Decide whether each statement agrees with the text on pedestrian near misses below, and answer yes or no with an exact quotation of the deciding words.
(a) Information from real-world accidents was plentiful.
(b) The authors analyzed data for more than 100 near-miss events.
(c) The authors' previous study found that accidents and near misses had nothing in common.

* **Exercise passage**
((

Features of Pedestrian Behavior in Car-to-Pedestrian Contact Situations in Near-Miss Incidents in Japan

Abstract

Objective: The objective of this study is to evaluate the severe conditions between car-to-pedestrian near-miss situations using pedestrian time-to-vehicle (pedestrian TTV) which is the time when the pedestrian would reach the forward moving car line.

Methods: Since the information available from the real-world accidents was limited, the authors focused on the near-miss situations captured by driving recorders installed in passenger cars. In their previous study, the authors found there were some similarities between accidents and near-miss incidents. It was made clear that the situations in pedestrians' accidents could be estimated from the near-miss incident data which included motion pictures capturing pedestrian behaviors. In their previous study, the vehicle time-to-collision (vehicle TTC) was investigated from the near-miss incident data. The authors analyzed data for 101 near-miss car-to-pedestrian incident events in which pedestrians were crossing the roads in front of a forward-moving car at an intersection or on a straight road. Using a video of near-miss car-to-pedestrian incidents captured by drive recorders and collected by the Society of Automotive Engineers of Japan (J-SAE) from 2005 to 2009, the pedestrian TTV was calculated. Based on the calculated pedestrian TTV, one of the severe conditions between car-to-pedestrian near-miss situations was evaluated for pedestrians who emerged from behind an obstruction such as a building, a parked vehicle and a moving vehicle.

))

* **Data**

((

repeats included. The choices were of these sorts: at the grafted Si, with the molecule's hydrogen going straight to the NEt₂; at the grafted Si, with the molecule's proton passed on by an OH bonded to one Si. A second learned potential made 156 further searches for saddles and relaxed 200 poses of the adsorbed gas. 7 of the lowest paths were then tried in DFT. The record gives one that runs downhill from the gas if there is one, and otherwise the lowest, preferring those without side reactions. Each saddle has a negative curvature in DFT, and was followed down on both sides. A lower path, or another reaction altogether, may exist. Any barrier between the gas and the path's start wasn't searched for in DFT.", "clusters": "A value “on a cluster” is the slab's in ωB97M-V, plus the named method's less ωB97M-V's on C4H19NO3Si2, which is cut from each structure around the reacting atoms, with H on its 4 cut bonds. A gas is its own cluster. Those runs are our DFT code's, all-electron and scalar-relativistic, with the functionals in x2c-TZVPPall with added diffuse functions, and with no counterpoise correction. CCSD(T) is on restricted Hartree–Fock orbitals, with a frozen core and frozen natural orbitals, in x2c-TZVPPall, and MP2 adds the step to x2c-QZVPPall with diffuse functions, without extrapolating. Whatever the cluster leaves out, such as most of a molecule's binding by dispersion, stays the hybrid's. As a test of the cut, the change from r²SCAN+rVV10 to ωB97M-V in the reaction energy differs by 0.04 eV between cluster and slab, or 16% of that value.", "zero_point_terms": "They are harmonic, from the vibrations of 17 atoms at and around the reacting bonds, with all the others held.", "warnings": "The optimiser's points go through the program's interface for dynamics, which can warn of a trajectory's energy whenever the search jumps to an unrelated structure. A real change of electronic state at a given structure shows against its single point, and is then listed as a doubt."}, "known_errors": ["This sort of step missed our check against measurements. Against 4 measured apparent activation energies, of silanes with silica's OH and of water with Al–CH₃, with zero-point terms added, r²SCAN+rVV10 was off by 0.27 eV on average (31% of their mean size), and too low in 2. On the same structures the error was 0.26 eV (30%) in HSE06-D3(BJ), 0.28 eV (33%) in rev-vdW-DF2, 0.48 eV (56%) in RPBE. Of 5 differences over 0.3 eV between those cases, r²SCAN+rVV10 had the right sign in 3, and was off by 0.45 eV (55%) on average. One reference was measured in supercritical CO₂, and one is our slope through two measured rates. No barrier of a metal precursor, or on a nitride, was checked. As a rough test of energies, one molecule's ligand exchanges in r²SCAN+rVV10 released this share of a whole cycle's measured heat, which includes the film's condensation: 72% for Al₂O₃.", "In 97 random steps of this kind, searched with one potential, a second search with twice the tries found a path more than 0.1 eV lower, or one with no barrier, in 16, where barriers averaged 0.9 eV. Three slower ones hadn't ended, and neither search can find a mechanism that wasn't among its routes.", "On our structures, mostly of non-metals, VASP's single points repeated 133 of r²SCAN+rVV10's barriers to 0.008 eV on average (1% of their mean size), and 159 reaction energies to 0.012 eV (1%). A finer k-mesh moved such values by under 0.01 eV on average (under 1%), and by 0.17 eV at most.", "Energies are electronic ones, extrapolated to no smearing, with no zero-point, thermal or entropy terms and no spin–orbit coupling. They hold for this slab and coverage, and the slab's size wasn't varied for this case."], "doubts": ["Some of these results are doubtful; see the notes after them."], "reacting_bonds": {"site_and_mechanism": "at the grafted Si, with the molecule's proton passed on by an OH bonded to one Si", "bonds_to_form": ["Si112–O130", "H131–O98", "H102–N117"], "bonds_to_break": ["O130–H131", "O98–H102"], "bonds_free_to_break_or_stay": ["Si112–N117"]}, "outcome": "Two saddles were found on the path. The step's largest rise is from the path's end to the products apart.", "values": [{"quantity": "barrier, for a part of the step", "definition": "The energy of saddle 1 less that of the adsorbed complex. It's the path's largest rise from a minimum to a later saddle. The path itself starts 0.22 eV above the latter, and no barrier between those two was calculated.", "eV": {"r²SCAN+rVV10": 0.51, "CCSD(T) on a cluster": 0.66, "HSE06-D3(BJ)": 0.64, "rev-vdW-DF2": 0.52, "RPBE": 0.75, "ωB97M-V": 0.61}, "agreement": "The slab's 4 methods with dispersion span 0.13 eV, or 25% of r²SCAN+rVV10's value.", "zero_point_term_to_add_eV": {"r²SCAN+rVV10": -0.01}}, {"quantity": "saddle's energy from the gas, for a part of the step", "definition": "The energy of saddle 1 less that of the reactants apart. It's negative where the saddle lies below the gas's level.", "eV": {"r²SCAN+rVV10": -0.19, "CCSD(T) on a cluster": 0.02, "HSE06-D3(BJ)": -0.06, "rev-vdW-DF2": -0.12, "RPBE": 0.42, "ωB97M-V": -0.03}, "agreement": "The slab's 4 methods with dispersion agree on the sign, and span 0.16 eV, or 84% of r²SCAN+rVV10's value. RPBE, without dispersion, has the opposite sign to r²SCAN+rVV10.", "zero_point_term_to_add_eV": {"r²SCAN+rVV10": 0.12}}, {"quantity": "reverse barrier", "definition": "The energy of saddle 1 less that of the path's end. It's the largest such rise on the way back from the path's end.", "eV": {"r²SCAN+rVV10": 0.94, "CCSD(T) on a cluster": 1.11, "HSE06-D3(BJ)": 1.05, "rev-vdW-DF2": 0.94, "RPBE": 1.28, "ωB97M-V": 1.07}, "agreement": "The slab's 4 methods with dispersion span 0.13 eV, or 14% of r²SCAN+rVV10's value.", "zero_point_term_to_add_eV": {"r²SCAN+rVV10": -0.01}}, {"quantity": "largest rise", "definition": "Each method's own largest rise from one state to a later one, between the reactants and the products, among the states that it calculated. In r²SCAN+rVV10 it's from the path's end to the products apart.", "eV": {"r²SCAN+rVV10": 0.88, "CCSD(T) on a cluster": 0.85, "HSE06-D3(BJ)": 0.9, "rev-vdW-DF2": 0.86, "RPBE": 0.75, "ωB97M-V": 0.85}, "agreement": "The slab's 4 methods with dispersion span 0.05 eV, or 6% of r²SCAN+rVV10's value.", "zero_point_term_to_add_eV": {"r²SCAN+rVV10": -0.04}}, {"quantity": "adsorption energy", "definition": "The energy of the adsorbed complex less that of the reactants apart. It's negative where the gas binds, before it reacts. Only places near the reacting sites were searched.", "eV": {"r²SCAN+rVV10": -0.71, "CCSD(T) on a cluster": -0.64, "HSE06-D3(BJ)": -0.7, "rev-vdW-DF2": -0.64, "RPBE": -0.33, "ωB97M-V": -0.64}, "agreement": "The slab's 4 methods with dispersion agree on the sign, and span 0.07 eV, or 10% of r²SCAN+rVV10's value. RPBE, without dispersion, has the same sign as r²SCAN+rVV10.", "zero_point_term_to_add_eV": {"r²SCAN+rVV10": 0.12}}, {"quantity": "reaction energy", "definition": "The energy of the products apart less that of the reactants apart. It's negative where the step releases energy. The surface after was relaxed from this path's end, and may not be in its lowest form.", "eV": {"r²SCAN+rVV10": -0.26, "CCSD(T) on a cluster": -0.24, "HSE06-D3(BJ)": -0.21, "rev-vdW-DF2": -0.2, "RPBE": -0.77, "ωB97M-V": -0.26}, "agreement": "The slab's 4 methods with dispersion agree on the sign, and span 0.06 eV, or 23% of r²SCAN+rVV10's value. RPBE, without dispersion, has the same sign as r²SCAN+rVV10.", "zero_point_term_to_add_eV": {"r²SCAN+rVV10": 0.09}}, {"quantity": "reaction energy to the lowest product found", "definition": "The same equation's energy, to the lowest product of a separate search over sites and conformers, which a learned potential proposed and DFT relaxed. No path to that product was calculated. This case's series take this value. Its route or site: at the grafted Si, with the molecule's hydrogen going straight to the NEt₂. In it Si112 is bonded to H114, H113, O105 and O130; O130 is bonded to H132 and Si112.", "eV": {"r²SCAN+rVV10": -0.49, "HSE06-D3(BJ)": -0.45, "rev-vdW-DF2": -0.43, "RPBE": -0.91, "ωB97M-V": -0.47}, "agreement": "The slab's 4 methods with dispersion agree on the sign, and span 0.06 eV, or 12% of r²SCAN+rVV10's value. RPBE, without dispersion, has the same sign as r²SCAN+rVV10."}, {"quantity": "reaction energy before anything leaves", "definition": "The energy of the path's end less that of the reactants apart.", "eV": {"r²SCAN+rVV10": -1.13, "CCSD(T) on a cluster": -1.09, "HSE06-D3(BJ)": -1.11, "rev-vdW-DF2": -1.06, "RPBE": -0.85, "ωB97M-V": -1.1}, "agreement": "The slab's 4 methods with dispersion agree on the sign, and span 0.07 eV, or 6% of r²SCAN+rVV10's value. RPBE, without dispersion, has the same sign as r²SCAN+rVV10.", "zero_point_term_to_add_eV": {"r²SCAN+rVV10": 0.13}}, {"quantity": "desorption energy of what leaves", "definition": "The energy of the products apart less that of the path's end. It includes the surface's relaxation afterwards, and no barrier to it was searched for.", "eV": {"r²SCAN+rVV10": 0.88, "CCSD(T) on a cluster": 0.85, "HSE06-D3(BJ)": 0.9, "rev-vdW-DF2": 0.86, "RPBE": 0.08, "ωB97M-V": 0.85}, "agreement": "The slab's 4 methods with dispersion agree on the sign, and span 0.05 eV, or 6% of r²SCAN+rVV10's value. RPBE, without dispersion, has the same sign as r²SCAN+rVV10.", "zero_point_term_to_add_eV": {"r²SCAN+rVV10": -0.04}}], "notes": ["Where two minima follow each other on the path, the saddle between them wasn't located. They can differ in conformation or in bonding.", "No rate is given, since the barrier or the vibrations that were calculated don't support one."], "states": {"about": "All of these are r²SCAN+rVV10's, unless a key names another method. An atom's number is its place in the cell, and a bonded neighbour is any atom within about 1.3 times the sum of the covalent radii, which at a saddle can be a mere contact. Energies count from the surface before the step, with any arriving gas far away. An imaginary wavenumber is from DFT's curvature along a direction that the optimiser's model gave, so its size is a lower limit. Stiff vibrations are the harmonic ones above 1300 cm⁻¹, of the atoms around the reacting bonds alone. A slab's gap and edges are those of the whole thin slab at its k-points, surface states and underside included, so they aren't the material's own. Where a molecule has no bound empty level, its LUMO is a state of its box. The dipole is the whole cell's, and is positive where its positive end is on top.", "in_order": [{"state": "the surface before the step", "is": "a minimum", "lengths_Å": {"H102–N117": 1.65, "O98–H102": 1.02, "Si112–N117": 1.75}, "bonded_neighbours_Å": {"O98": "H102 1.02, Si74 1.62", "H102": "O98 1.02", "Si112": "H114 1.48, H113 1.48, O105 1.63, N117 1.75", "N117": "C118 1.48, C116 1.48, Si112 1.75"}, "bader_charges_e": {"O98": -1.52, "H102": 0.63, "Si112": 3.05, "N117": -1.5}, "gap_eV": {"r²SCAN+rVV10": 5.18, "HSE06-D3(BJ)": 6.03}, "band_edges_from_the_vacuum_eV": {"r²SCAN+rVV10": {"highest_filled": -6.22, "lowest_empty": -1.04}, "HSE06-D3(BJ)": {"highest_filled": -6.9, "lowest_empty": -0.87}}, "dipole_e_Å": 0.4}, {"state": "the arriving gas", "is": "a molecule of H₂O", "lengths_Å": {"O130–H131": 0.96}, "stiff_vibrations_per_cm": [1642, 3811, 3913], "bonded_neighbours_Å": {"O130": "H131 0.96, H132 0.96", "H131": "O130 0.96"}, "bader_charges_e": {"O130": -1.13, "H131": 0.57}, "homo_lumo_gap_eV": {"r²SCAN+rVV10": 7.22, "HSE06-D3(BJ)": 7.97}}, {"state": "the adsorbed complex", "is": "a minimum off the path, the lowest that was found with the gas whole, which may lie at another site", "energy_eV": -0.71, "lengths_Å": {"O130–H131": 0.97, "O130–H104": 1.66, "H132–O106": 1.81}, "bonded_neighbours_Å": {"H104": "O100 1.00", "O106": "H109 0.96, Si82 1.64", "O130": "H131 0.97, H132 0.97", "H131": "O130 0.97", "H132": "O130 0.97"}, "bader_charges_e": {"H104": 0.66, "O106": -1.43, "O130": -1.22, "H131": 0.61, "H132": 0.62, "sum over the atoms from the gas": 0.01}, "gap_eV": {"r²SCAN+rVV10": 5.16, "HSE06-D3(BJ)": 6.01}, "dipole_e_Å": 0.34}, {"state": "the path's start", "is": "a minimum", "energy_eV": -0.48, "lengths_Å": {"Si112–O130": 3.24, "H131–O98": 1.79, "H102–N117": 1.67, "O130–H131": 0.98, "O98–H102": 1.02, "Si112–N117": 1.76}}, {"state": "intermediate 1", "is": "a minimum", "energy_eV": -0.41, "lengths_Å": {"Si112–O130": 3.1, "H131–O98": 1.57, "H102–N117": 1.15, "O130–H131": 1.01, "O98–H102": 1.39, "Si112–N117": 1.82}}, {"state": "saddle 1", "is": "a saddle", "energy_eV": -0.19, "lengths_Å": {"Si112–O130": 2.2, "H131–O98": 1.25, "H102–N117": 1.06, "O130–H131": 1.16, "O98–H102": 1.63, "Si112–N117": 1.87}, "angles_deg": {"H131–O130–Si112": 106, "N117–Si112–O130": 79, "O130–H131–O98": 168, "H102–O98–H131": 73, "O98–H102–N117": 166, "Si112–N117–H102": 107}, "imaginary_wavenumber_per_cm": 228, "bonded_neighbours_Å": {"O98": "H131 1.25, Si74 1.59", "H102": "N117 1.06", "Si112": "H114 1.48, H113 1.49, O105 1.64, O130 2.20, N117 1.87", "N117":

))

* **Response below**
(a) No: "the information available from the real-world accidents was limited".
(b) Yes: "The authors analyzed data for 101 near-miss car-to-pedestrian incident events".
(c) No: "the authors found there were some similarities between accidents and near-miss incidents".